Most people know that divorce puts additional stress on a person’s finances. This could lead to bankruptcy during an especially challenging time.
A few facts could help a person cope when faced with both marital and financial difficulties.
Handling both at the same time
Information from Experian emphasizes the difficulty of filing legal motions for divorce and bankruptcy simultaneously. Most court jurisdictions will place precedence over one action or the other, so for practical purposes, the two will not happen at the same time. Many courts will suspend the bankruptcy proceedings until the completion of the divorce.
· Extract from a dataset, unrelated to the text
[r²SCAN+SOC] In3AsTe3 in Cm (remark: The undoped crystal's own electrons and holes change the coefficient by 10 μV/K or more up to 10¹⁸ per cm³ at 300 K, up to 10¹⁹ at 600 K and up to 10²⁰ at 900 K, and the second set's often at heavier doping and lower temperature too. Those values, of which some even have their sign reversed, hang on the gap, and on giving electrons and holes the same relaxation time. r2SCAN usually makes a gap too narrow. HSE06 gives these bands a gap of 0.37 eV): undoped carriers of each sign (300 K) = 4.3e+17 per cm³, undoped carriers of each sign (600 K) = 3.5e+18 per cm³, undoped carriers of each sign (900 K) = 1e+19 per cm³
[r²SCAN+SOC] La5GaTe8 in I-4 (remark: The undoped crystal's own electrons and holes change the coefficient by 10 μV/K or more up to 10¹⁸ per cm³ at 900 K, and the second set's often at heavier doping and lower temperature too. Those values hang on the gap, and on giving electrons and holes the same relaxation time. r2SCAN usually makes a gap too narrow. HSE06 gives these bands a gap of 1.38 eV): undoped carriers of each sign (600 K) = 1.5e+15 per cm³, undoped carriers of each sign (900 K) = 1.5e+17 per cm³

This enables the courts to apportion the marital debts and assets to each party. Another practical consideration involves the sheer difficulty of undergoing two significant court cases during the same time period. This could lead to stress and impact relationships and work obligations.
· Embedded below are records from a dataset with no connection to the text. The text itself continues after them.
Computed values

Crystal & Space group & System & Theory & Remark & Result & expt. \\
\hline
titanium antimonide (TiSb₂) & #140 & point defect Mo_Ti, site fraction 1/8 & WC & - & N(E) within ~0.4 eV of EF 0.541 states/eV per atom & - \\
tantalum tungsten nitride (TaWN₂) & #25 & point defect C_N (next to 2 Ta and 4 W), 16.7% C doping & LDA (VWN) & - & N(E) within ~0.4 eV of EF 0.306 states/eV per atom & - \\
WGeSi & #107 & point defect V_W⁰, 27-atom simulation cell, -1% equibiaxial strain parallel to (001) & GGA-PBE & - & N(E) within ~0.4 eV of EF 0.210 states/eV per atom & - \\
molybdenum arsenide (MoAs) & #194 & point defect V_As⁰, simulation box of 32 atoms & GGA-PBEsol & - & N(E) within ~0.4 eV of EF 0.564 states/eV per atom & - \\
ordered Zr₀.₅Ti₀.₅Ta₆ & #148 & - & GGA-PBEsol & - & N(E) within ~0.4 eV of EF 1.396 states/eV per atom; mixing enthalpy with respect to R3̄ TiTa₆ and R3̄ ZrTa₆ 2.564 meV per atom & - \\
La-Au-Cu-Al compound La₂AuCuAl₆ & #99 & - & GGA-PBEsol & - & N(E) within ~0.4 eV of EF 0.288 states/eV per atom & - \\
lithium iron chloride (Li₂FeCl₄) & #65 & - & GGA-PBE & doubtful & N(E) within ~0.4 eV of EF 0.490 states/eV per atom; spin polarization near EF -100 % & - \\
Ta & #229 & - & rev-vdW-DF2 & - & N(E) within ~0.4 eV of EF 1.284 states/eV per atom; isotropic shear modulus μ (Hill approximation) 65.59 GPa; Hill-averaged Young's modulus 177.2 GPa; single-crystal elastic constant C11 272.5 GPa; single-crystal elastic constant C12 160.1 GPa; single-crystal elastic constant C44 72.73 GPa & shear modulus 69 GPa (annealed), Young's modulus 190 GPa (bcc, 293 K), C11 266.32 GPa (bcc), C12 161 GPa (single crystal, 300 K), C44 82.49 GPa (bcc, single crystal, 300 K, adiabatic) \\
Ag-Cu-Sn compound AgCu₂Sn & #11 & point defect Fe_Cu (next to 2 Ag, 6 Cu and 4 Sn), 25% Fe doping & r²SCAN+rVV10 & - & N(E) within ~0.4 eV of EF 0.319 states/eV per atom; spin polarization near EF -25.99 %; total spin moment ms of the cell 2.822 μB; highest spin magnetic moment among all atomic sites 2.762 μB & - \\
Nb & Im-3m & - & r²SCAN & - & N(E) within ~0.4 eV of EF 1.356 states/eV per atom & - \\
NiFe & Fmmm & Cu substituting for Ni (next to 7 Fe and 5 Ni), 25% Cu & GGA-PBE & - & N(E) within ~0.4 eV of EF 0.846 states/eV per atom; spin polarization near EF -37.04 %; total spin moment ms of the cell 11.89 μB; highest spin magnetic moment among all atomic sites 2.615 μB & - \\
Ba2FeTaO6 & P4/mmm & N substituting for O (next to 1 Fe and 1 Ta), 8.33% N & BLYP & - & N(E) within ~0.4 eV of EF 0.177 states/eV per atom; spin polarization near EF -78.80 %; total spin moment ms of the cell 6.997 μB; highest spin magnetic moment among all atomic sites 3.607 μB & - \\
ordered PtGe₀.₅Si₀.₅ & #31 & - & GGA-PBE & - & N(E) within ~0.4 eV of EF 0.252 states/eV per atom & - \\
Mg-Cu-Zn compound Mg₂Cu₃Zn & #166 & point defect Li_Zn, site fraction 1/4 & GGA-PBE & - & N(E) within ~0.4 eV of EF 0.397 states/eV per atom & - \\
ordered Sn₀.₁Si₀.₄Ge₀.₅ & #8 & point defect V_Ge⁰ (site 3 of 5), simulation box of 30 atoms & LAK & - & N(E) within ~0.4 eV of EF 0.169 states/eV per atom & - \\
ordered Hf₀.₆Zr₀.₄N & #12 & point defect Nᵢ⁰, simulation box of 30 atoms & GGA-PBEsol & - & N(E) within ~0.4 eV of EF 0.258 states/eV per atom & - \\
barium iron niobium oxide (Ba₂FeNbO₆) & #123 & point defect N_O (next to 2 Nb), 8.33% N doping & GGA-PBEsol & - & N(E) within ~0.4 eV of EF 0.222 states/eV per atom; spin polarization near EF -33.43 %; total spin moment ms of the cell 7.225 μB; highest spin magnetic moment among all atomic sites 3.041 μB & - \\
iridium palladium germanide (IrPdGe) & #129 & point defect Ga_Ge, site fraction 1/8 & GGA-PBE & - & N(E) within ~0.4 eV of EF 0.717 states/eV per atom & - \\
TiAl3 & C2/m & neutral Ti vacancy, 24-atom cell & GGA-PBE & - & N(E) within ~0.4 eV of EF 0.631 states/eV per atom & - \\
tungsten titanium molybdenum telluride (WTiMo₂Te₈) & #156 & point defect Ti_Mo⁰ (site 1 of 2), simulation box of 36 atoms & rev-vdW-DF2 & - & N(E) within ~0.4 eV of EF 0.461 states/eV per atom & - \\
rammelsbergite (NiAs₂) & #58 & point defect Cu_Ni, site fraction 1/8 & GGA-PBEsol & - & N(E) within ~0.4 eV of EF 0.390 states/eV per atom & - \\
Mo3B2 & P4/mbm & neutral B interstitial, 30-atom cell & r²SCAN+D3(BJ) & - & N(E) within ~0.4 eV of EF 0.486 states/eV per atom & - \\
ordered W₀.₅Mo₀.₅Ru₃ & #187 & point defect W_Ru⁰ (site 1 of 2), simulation box of 24 atoms & GGA-PBEsol & - & N(E) within ~0.4 eV of EF 0.909 states/eV per atom & - \\
Mg-Ag-Au compound Mg₄AgAu₃ & #229 & - & GGA-PBEsol & - & N(E) within ~0.4 eV of EF 0.286 states/eV per atom; highest Gamma-point phonon wavenumber of the calculated cell 264.0 cm⁻¹; mixing enthalpy with respect to Pm3̄m MgAu and Pm3̄m MgAg -5.330 meV per atom & - \\
hafnium tantalum carbide (HfTa₄C₅) & #12 & point defect V_Ta⁰ (site 2 of 2), simulation box of 30 atoms & GGA-PBE & - & N(E) within ~0.4 eV of EF 0.249 states/eV per atom & - \\
tantalum germanide (Ta₅Ge₃) & #69 & - & GGA-PBE & - & N(E) within ~0.4 eV of EF 0.380 states/eV per atom & - \\
cobalt palladium silicide (Co₃PdSi₄) & #146 & - & r²SCAN & - & N(E) within ~0.4 eV of EF 0.351 states/eV per atom & - \\
tantalum niobium vanadium nitride (TaNbVN₃) & #143 & point defect v_Nb⁰, simulation box of 36 atoms & r²SCAN & - & N(E) within ~0.4 eV of EF 0.263 states/eV per atom & - \\
iron nickel silicide (FeNiSi₄) & #166 & point defect V_Si⁰ (4-fold site), simulation box of 24 atoms & GGA-PBE & - & N(E) within ~0.4 eV of EF 0.511 states/eV per atom & - \\
Sr-Al compound SrAl₄ & #139 & - & revTPSS & - & N(E) within ~0.4 eV of EF 0.291 states/eV per atom & - \\
Nb₃TaPN₃ & #6 & point defect Hᵢ⁰, simulation box of 32 atoms & r²SCAN+D3(BJ) & doubtful: the average over energy may be far from the value at the Fermi level itself, and can even change the other way & N(E) within ~0.4 eV of EF 0.123 states/eV per atom & - \\
TiGeSi & #22 & point defect Ga_Ge, site fraction 1/12 & GGA-PBE & - & N(E) within ~0.4 eV of EF 0.399 states/eV per atom & - \\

Deciding which order to undertake bankruptcy
The best order to tackle these matters depends upon several factors, both personal and legal.
Filing bankruptcy before the divorce allows for the cancellation of joint marital debts, eliminating some of the complexity of dividing up property during the divorce. A bankruptcy that includes both spouses could also cut down on legal fees and lead to a simpler divorce process. However, this does require cooperation between spouses.
A divorce first can work as an advantage if one or both spouses wants to file for Chapter 7 bankruptcy. This type of bankruptcy cancels all qualifying debt. However, spouses may not be eligible to file for Chapter 7 if their joint income exceeds the median level for a Maryland couple.
Ultimately, spouses facing both bankruptcy and divorce may want to consider all their options carefully before they move forward with either major life change.